I’ll take a time out from my self-righteous hand-wringing on the state of downtown Detroit and make a few comments on the actual reason for mine and Bri’s visit to the Motor City: seeing The Phantom of the Opera. For me, it was my eighteenth time seeing the show–albeit my first time seeing it on the road. For Bri, it was her first period; to put that in perspective (such as it is), when I saw Phantom for the first time I was still in elementary school, Pearl Jam had just released Ten, Brian Mulroney was Prime Minister of Canada and the Toronto Blue Jays were one year away from a World Series championship. What that means, I don’t know; what I do know, however, is that I was almost more excited for Bri than I was for myself.

In the end, seeing Phantom again was like–for lack of a more original comparison–revisiting an old friend: safe, predictable, no real surprises but a comforting reassurance about the whole thing. It was a good performance–not quite good enough to infiltrate the upper echelon of Phantoms I’ve seen, but certainly nowhere near the nadir of seeing Laird Mackintosh in the title role on May 3, 1997 (you had to be there). The cast was solid; a few of the individual performances were sparkling, and Gary Mauer, as The Phantom, was absolutely devastating. (For the record, he’s a “far-reaching” guy…don’t ask). And once again, the seven “moments” that make Phantom great were present and accounted for and delivered the goods big time. I sometimes fail to understand my reasons for loving the show as much as I do. I’m a mature enough theatregoer to recognize its flaws…but I’m also at the point where I realize I don’t care. Phantom, for whatever reason, does me in. I’ve given up trying to delineate my relationship with this show…and to that end, I’m also going to stop apologizing for loving it as much as I do or flinching when people find out how many times I’ve seen it. (Even if they work at the U.S./Canada border, and even if I’m being sold out by a girl who says she loves me.)
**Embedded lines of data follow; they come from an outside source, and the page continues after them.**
reaction Ru(acac)2(CO)2(g) + 3 O2(g) → Ru(s) + 12 CO(g) + 7 H2(g), acac: acetylacetonate by r2SCAN+rVV10//rev-vdW-DF2 (remark: this method missed its lab check, putting depositions too far uphill) → electronic reaction energy 5.74 eV, reaction free energy with each gas at 1 bar (200 °C) -6.64 eV, reaction free energy with each gas at 1 bar (300 °C) -8.79 eV, reaction free energy with each gas at 1 bar (400 °C) -10.94 eV
gas-phase reaction Zr(MeCp)2Me(OMe) + H2O → Zr(MeCp)Me(OH)(OMe) + MeCpH by CCSD(T)//PBE0-D3(BJ) (remark: not checked against measurements; the barrier from the reactants' complex may be much higher) → activation enthalpy at 298 K (one step, from separated reactants) 95.2 kJ/mol
amorphous SiO$_2$ with 4.1 OH/nm², reaction O-H* + MoO2Cl2 → O-MoO2Cl* + HCl at a full inhibitor layer of trimethoxy(phenyl)silane (bound by SiPh(OMe)3 + H* → SiC8H11O2* + CH4O; 2.1 per nm²), slab cell with a surface area of 1.45 nm² by r2SCAN+rVV10 (remark: one patch of a glass that a learned potential made; the slab has a lower form) → reacting H-Cl distance at the transition state 1.44 Å, reacting Mo-O distance at the transition state 2.01 Å, reacting O-H distance at the transition state 1.37 Å, reacting Mo-Cl distance at the transition state 2.85 Å
a-Ga$_2$O$_3$, O atom (of a hydroxyl; neighbours Ga at 1.96 Å (which has 5 O), Ga at 2.12 Å (4 O); H at 0.967 Å; 0.97 Å from the defect) at interstitial H (charge -1; as a hydroxyl; nearest metals Ga at 2.4 Å, Ga at 2.7 Å, Ga at 3.6 Å, Ga at 3.7 Å and Ga at 3.7 Å) by DFT-r2SCAN (remark: not checked against measurements; a learned potential made the glass; metals trap two of the electrons, and in HSE06 such forms are almost never as stable as charge +1; without the cell's charged background, about 0.2 eV higher per unit of positive charge; with the core hole its sign may differ) → initial-state O 1s binding-energy shift (relative to its element's mean in the defect-free film) -0.39 eV, initial-state O 1s binding-energy shift (relative to the same atom without the defect) -0.24 eV
amorphous Si$_3$N$_4$ with 4.3×10¹⁴ cm⁻² NH$_2$ and 4.3×10¹⁴ cm⁻² NH, reaction N-H* + MoO2Cl2 → N-MoO2Cl* + HCl at a full inhibitor layer of 1,2,4-triazole (bound by triazole + NH2* → C2H2N3* + NH3; 3.4 per nm²), slab cell with a surface area of 1.16 nm² by rev-vdW-DF2//r2SCAN+rVV10 (remark: not checked against measurements; its edge-sharing tetrahedra may be unusually reactive; one patch of a glass that a learned potential made; the slab has a lower form) → transition-state energy (relative to the separated reactants) 0.60 eV, activation barrier (from the adsorbed state) 1.69 eV
vacancy-compensated Sb-doped Pca2₁ ZrO$_2$, Sb on 6.25% of cation sites and vacancies on 1.56% of O sites, σ = 0, one Zr$_{30}$Sb$_2$O$_{63}$ SQS supercell, coherent polarization reversal with polar/spacer layer exchange by r2SCAN+rVV10 (remark: this method missed its lab check; real films switch at far lower fields) → intrinsic coercive field from the path's steepest slope (forward) 11.9 MV/cm, intrinsic coercive field from the path's steepest slope (backward) 8.1 MV/cm
Ba-doped SrTiO$_3$ perovskite (1 Ba replacing Sr per 4 f.u.), (001) film at +3% biaxial strain, space group Pm, pseudocubic axes a ≤ b, single domain at 0 K and fixed strain by DFT (LDA) (remark: the same calculation in r2SCAN+rVV10 missed its lab check; for one orientation of the dopants; the cell is polar, so this may be a frozen ferroelectric's response; omits the quantum motion that keeps real SrTiO3 non-polar) → mean static permittivity 51.8, static permittivity normal to the film 61.1, static permittivity along a 45.2, static permittivity along b 49.0, static permittivity along c 61.1
Si$_4$O$_5$N$_2$ layer on Si(001), Si dangling bond (backed by three Si, a centre of the Pb family) with added F near the interface, in the silicon, 0.9 Å away from interface 1 by DFT-HSE06 (remark: one site in one model; shallow levels aren't counted; a lower structure may be missing) → stable charge across the gap of Si 0.00 e
O atom transfer from adsorbed RuO$_4$ to the Al-terminated RuAl(100) surface, leaving RuO$_3$* by r2SCAN+rVV10//rev-vdW-DF2 (remark: this method puts whole depositions too far uphill; the surface itself rearranges) → reaction energy (each species adsorbed separately) -0.05 eV
a-InGaZnO (In:Ga:Zn = 5:1:6), Zn atom (bonded to 4 O at 1.97 to 2.05 Å) (the lower in coupling of 2 such), pristine structure from quench run 1 by r2SCAN with semicore states (remark: such values missed their lab check; a learned potential made the glass) → quadrupole coupling C_Q of ⁶⁷Zn -19.6 MHz
Si (silicon), Cu$_\text{i}$–Zn$_\text{Si}$ pair, charge +1, spin 1, about C3v symmetry, nucleus: Si with 3 Si at 2.35 Å, 1 Zn at 2.55 Å and 1 Cu at 2.58 Å, with the most spin, mean of 3 alike by r2SCAN on HSE06 geometries (remark: the ground state is unsure; probably depends on the cell's size; the isotropic part lacks core polarization) → isotropic ²⁹Si hyperfine coupling a -28.5 MHz, axial ²⁹Si hyperfine coupling b (A∥ = a + 2b) -10.7 MHz
gaseous TaCl2(OiPr)3 by PBE0-D3(BJ) → dipole moment 1.78 D, HOMO energy -8.17 eV, theoretical HOMO-LUMO gap 6.73 eV, zero-point energy 780.6 kJ/mol, standard entropy at 298 K 661 J/(mol K), harmonic wavenumber of the strongest infrared band 1047 cm-1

In the absence of anything original to write (for that, you’ll have to check out Bri’s amazing blog…well, assuming she’s recovered to write coherent thoughts), I’ll comment instead on two other things: the Detroit audience and Bri’s attempts to sell us both out to a crack addict. First, the audience. I haven’t taken an etiquette course since I was twelve years old (long story), but I’m also fairly confident I didn’t need to be taught to not unwrap candy in the middle of a performance, cough up a baby during a crucial scene or sit in a seat I don’t own and then use my program as a fan and blow state cigarette smoke in the faces of the people sitting behind me. All of these things happened more than once during yesterday’s performance. Bri, for lack of a better explanation, attributed the boorish behaviour to Americans in general, and while I hestitate to paint entire countries with such broad strokes I’m inclined to agree with her. American audiences can be great; they’re a helluva lot more demonstrative than Canadians, a lot more given over to grand gestures and more than capable of turning a good performance into a great one. There is a fine line between being demonstrative, however, and eating a peanut butter sandwich during “All I Ask of You”.
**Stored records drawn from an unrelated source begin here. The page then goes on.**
Calculated properties

Calculations on the reaction Si-H* + Zr(NMe2)4 → Si-Zr(NMe2)3* + HNMe2 (ligand exchange on a hydrogen-ended surface) on Si(100)-(2×1), with one H on each dimer atom (1.18 nm² cell) with HSE06-D3(BJ)//r2SCAN+rVV10 (remark: not checked against measurements) yield an adsorption energy before reaction (negative if bound) of -0.81 eV, an energy change on going from the separated reactants to the separated products of -0.52 eV, a reaction energy ΔE, separated reactants → adsorbed products (before desorption) of -0.96 eV and a desorption energy of the gaseous product of 0.44 eV.
Calculations on the reaction O-InMe2* + NH3 → O-InMe(NH2)* + CH4 (co-reactant's ligand exchange; following O-H* + InMe3 → O-InMe2* + CH4; the grafted In is bonded to one O and one OH of the surface) on low-cristobalite SiO2(101) with 4.9 single silanol groups per square nanometre (lateral cell area of 1.63 nm²) with ωB97M-V//r2SCAN+rVV10 (remark: not checked against measurements) yield an adsorption energy before reaction (negative if bound) of -0.82 eV, an energy change on going from the separated reactants to the separated products of -0.54 eV, a reaction energy at the most stable site found, from separated reactants to separated products of -0.58 eV, a reaction energy ΔE, separated reactants → adsorbed products (before desorption) of -0.71 eV and a desorption energy of the gaseous product of 0.17 eV.
With HSE06-D3(BJ)//r2SCAN+rVV10, we obtain for the reaction H2S → SH* + H* (dissociative adsorption) on clean α-Al2O3(0001) surface (lateral cell area of 1.37 nm²) (remark: not checked against measurements) an adsorption energy before reaction (negative if bound) of -1.07 eV, a reaction energy from separated reactants to product of -1.58 eV and a reaction energy for the lowest-energy site found, from separated reactants to product of -1.69 eV.
Calculations on the ligand transfer F* + Al(CH3)3 → CH3* + AlF(CH3)2, which hands CH3 to a top Hf atom (originally bonded to 5 F and 3 O) on fluorinated monoclinic HfO2(-111), with 18.3 F per nm² (1.31 nm² cell) with r2SCAN+rVV10 (remark: not checked against measurements; the starting site has a lower form; the surface is metastable, as it has a lower form) yield an adsorption energy before reaction (negative if bound) of -0.80 eV, an energy change of reaction, separated reactants to products after desorption of 0.23 eV, a reaction energy before product desorption, relative to the separated reactants of -1.27 eV and a product desorption energy of 1.50 eV.
Calculations on the reaction N-H* + SiMe3(NC4H8) → N-SiMe3* + pyrrolidine (first ligand exchange) on β-Si3N4(0001) bearing 6.0 NH2 groups and 6.0 NH groups per nm² (lateral cell area of 1.50 nm²) with HSE06-D3(BJ)//r2SCAN+rVV10 (remark: not checked against measurements) yield an adsorption energy before reaction (negative if bound) of -0.71 eV, an energy change on going from the separated reactants to the separated products of -0.44 eV, a reaction energy ΔE, separated reactants → adsorbed products (before desorption) of -0.86 eV and a desorption energy of the gaseous product of 0.42 eV.
With RPBE//r2SCAN+rVV10, we obtain for the reaction BH3(g) → BH2* + H* (dissociative adsorption) at the two atoms of one dimer (bare Si and bare Si) on clean Si0.5Ge0.5(001)-2×1, strained to the lattice of Si (−2.0%) (2.36 nm² cell) (remark: not checked against measurements; one random arrangement of the alloy) an adsorption energy before reaction (negative if bound) of -1.55 eV and a reaction energy from separated reactants to product of -1.49 eV.
Calculations on the reaction N2(g) → N2* (addition to dangling bonds; one N atom bonds to each site) at an atom of a step's edge and the lower terrace's nearest (bare Si and bare C) on stepped 4H-SiC(000-1) surface with bilayer steps, H-terminated except at the reaction site (lateral cell area of 2.62 nm²) with HSE06-D3(BJ)//r2SCAN+rVV10 (remark: not checked against measurements; one of the step's bonds has already formed) yield an adsorption energy before reaction (negative if bound) of -0.29 eV.
With HSE06-D3(BJ)//r2SCAN+rVV10, we obtain for the ligand transfer F* + Hhfac → hfac* + HF, which hands hfac to a top Al atom (originally bonded to 5 F) on α-AlF3(01-12) at the pentacoordinated surface site (A = 1.92 nm² per surface cell) (remark: not checked against measurements) an adsorption energy before reaction (negative if bound) of -1.58 eV and an energy change of reaction, separated reactants to products after desorption of -0.94 eV.
With HSE06-D3(BJ)//r2SCAN+rVV10 with a CCSD(T) cluster correction, we obtain for the etch step (*Ge)(*GeH)2GeH + H2(g) → (*Ge)(*GeH)GeH2 + *GeH2 (H2 breaking the Ge-Ge chain bond) on Ge(110) with a monolayer of H (one on each outermost Ge atom) (1.36 nm² slab model) (remark: not checked against measurements) a reactant adsorption energy (negative if bound) of -0.04 eV and a product energy relative to the separated reactants of 0.91 eV.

Second, the crack addict. When Jon Thompson–a.k.a. Queen’s Most Valuable Jewish Negro–found out that Bri and I were going to Detroit, his assesment was as follows: “Steve, you are a target; Bri is an opportunity.” Sure enough, no sooner had we parked the car did a crazy homeless guy who may or may not have been on crack stumbled up to Bri and I and asked us for eighty cents. I told him I was broke; Bri, however, felt the need to explain that we were Canadians, that our money would be useless to him and then procure a Canadian five dollar bill just for good measure. Naturally, the guy snatched it away from her…which led, somehow, to this bizzare situation in which I negotiated for the $5 Canadian bill using a $1 American bill. Bri, however, didn’t see fit to put the $5 bill back in her pocket; the crack addict, recognizing opportunity when it comes knocking, promptly snatched it back from her, which forced me to snatch the bill away from him, grab Bri’s arm and escort her towards the theatre. (All this happened in broad daylight, by the way.) Reports that Bri is also attracted to shiny objects are yet to be confirmed.
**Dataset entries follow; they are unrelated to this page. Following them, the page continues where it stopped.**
[LDA] cubic barium aluminum tantalate (Ba2AlTaO6) (Fm-3m), started as R-3: bulk modulus = 191 GPa
[PBEsol] tetragonal Li2BC2 (I4/mmm) (remark: doubtful: the cell is unstable against strain in DFT): elastic tensor component C11 = 17.61 GPa, elastic tensor component C12 = 121.8 GPa, elastic tensor component C13 = 34.70 GPa, elastic tensor component C33 = 244.9 GPa, elastic tensor component C44 = 7.94 GPa
[PBE+D3(BJ)] double perovskite Ba2ScNbO6 (Fm-3m): bulk modulus = 152 GPa
[PBEsol] trigonal ordered Cd0.5Zn0.5O (P3m1), +2% uniaxial strain along [0001], other dimensions held: mean nearest-neighbor separation = 2.030 Å, shortest Zn–neighbor distance in the first coordination shell = 1.952 Å, maximum first-shell Zn–neighbour separation r_max = 2.042 Å
[r2SCAN] orthorhombic MoAg (Cmmm), -2.4% biaxial strain in the (100) plane (remark: doubtful): strain energy E_s = 3.244 meV/atom
[PET-OMat-S (machine-learned potential)] monoclinic ordered RuGe0.5Si0.5 (P2_1/m) (remark: without LO-TO splitting): highest phonon wavenumber at q = 0 (without LO–TO splitting) = 384 cm-1
[PBEsol] B20 MnSi (P213), +3% uniaxial strain along [110]: near-Fermi-level density of states (DOS, window half-width ≈ 0.2 eV) = 0.685 states/eV per atom, electron spin polarization in an energy window around E_F = -46.24 %, largest single-site spin moment (m_max) = 1.075 μ_B; vs experiment: unstrained MnSi (B20, P213): ordered moment 0.4 μB (for Mn, approximate, low-temperature helical phase)
[r2SCAN] Sb2RuCoO6 (P4mm), at 1 GPa: near-Fermi-level density of states (DOS, window half-width ≈ 0.2 eV) = 0.484 states/eV per atom, electron spin polarization in an energy window around E_F = -58.76 %, largest single-site spin moment (m_max) = 2.784 μ_B
[PBEsol] monoclinic MgScSe2I (P2/m), on the lattice of MgAlSe2I: bulk modulus = 30 GPa
[rigid-ion Morse (force field)] MgZn3O4 (Pmm2), -1% biaxial strain in the (001) plane: strain energy E_s = 0.571 meV/atom, avg. in-plane stress (+ = tension) = -0.804 GPa
[PBEsol] orthorhombic ordered TiSi0.5Ge0.5 (Pmmm): unit-cell edge length a = 3.624 Å, unit cell dimension b = 3.764 Å, c-axis length = 4.362 Å, calculated density = 5.482 g cm⁻³, mean nearest-neighbor separation = 2.612 Å, shortest Ge–neighbor distance in the first coordination shell = 2.612 Å
[PET-OMat-S (machine-learned potential)] cubic Ta6NiZn (Pm-3): formation energy from the elements = -0.02 eV/atom
[r2SCAN+SOC] rhombohedral La2Ag17 (R-3m): near-Fermi-level density of states (DOS, window half-width ≈ 0.4 eV) = 0.445 states/eV per atom
[r2SCAN] ScAl3O6 (R3), +2.4% uniaxial strain along [0001]: strain energy E_s = 5.672 meV/atom, tension-positive uniaxial stress = 8.130 GPa
[LDA] monoclinic Ba2PbGeF12 (C2/m) (remark: doubtful: it includes the strain energy of another functional's geometry): formation energy from the elements = -3.11 eV/atom
[r2SCAN] tetragonal Ba3Zr2TiO9 (P4/mmm): electron effective mass m* = 0.77 m₀
[PBEsol] orthorhombic ordered In0.75Ga0.25P (Amm2), +1.5% biaxial strain in the (001) plane, other dimensions held: mean nearest-neighbor separation = 2.477 Å, shortest Ga–neighbor distance in the first coordination shell = 2.414 Å, maximum first-shell Ga–neighbour separation r_max = 2.463 Å
[GFN1-xTB (tight binding)] PbSi5C6 (P3m1): atomic volume = 12.1 Å3/atom
[PBE] trigonal Ga2AlPAs2 (P3m1), -0.5% biaxial strain in the (0001) plane (remark: doubtful): static k value = 13.6
[PBEsol] rhombohedral BiBPAs (R3m): atomic volume = 20.9 Å3/atom
[PET-OMat-S (machine-learned potential)] 21R-SiC (R3m), +3.6% biaxial strain in the (0001) plane: atomic volume = 11.2 Å3/atom; vs experiment: unstrained SiC (P3m1): volume 10.35 Å³/atom (diffraction)
[PBEsol] cubic MoGe (P2_13), +1% biaxial strain in the (001) plane: near-Fermi-level density of states (DOS, window half-width ≈ 0.2 eV) = 0.743 states/eV per atom, strain energy E_s = 3.864 meV/atom, avg. in-plane stress (+ = tension) = 3.962 GPa
[r2SCAN] BAl3N2P2 (Pm): calculated min. direct gap = 1.119 eV
[PBEsol] SnO, sheet (remark: doubtful: it relaxed to a cell whose proportions differ from the given one's by over 8%): lowest zone-center optical phonon frequency (negative if imaginary) = 96.08 cm-1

When he heard about the incident Jon’s comment was, “The world’s a dangerous place when you’re Bri Johnson.” In light of yesterday’s performance, I can think of no more suitable assessment.

Anyway. During the ride home, it was revealed to me that Bri had never heard the music to Les Miserables. Which stunned me, of course, seeing as I have the show memorized back-to-front and have seen it no less than seven times in six different cities and that Bri is in Drama…so we spent the last two hours listening to the original Broadway cast recording. Bri was so moved she almost started crying during the show’s final, overwhelming chorus…and seeing as how Les Mis is in Chicago this summer and our road tripping was galvanized by yesterday’s epic events, I feel as though another theatre trip might be in order. Just hope that this time Bri keeps her money in her wallet. For both our sakes.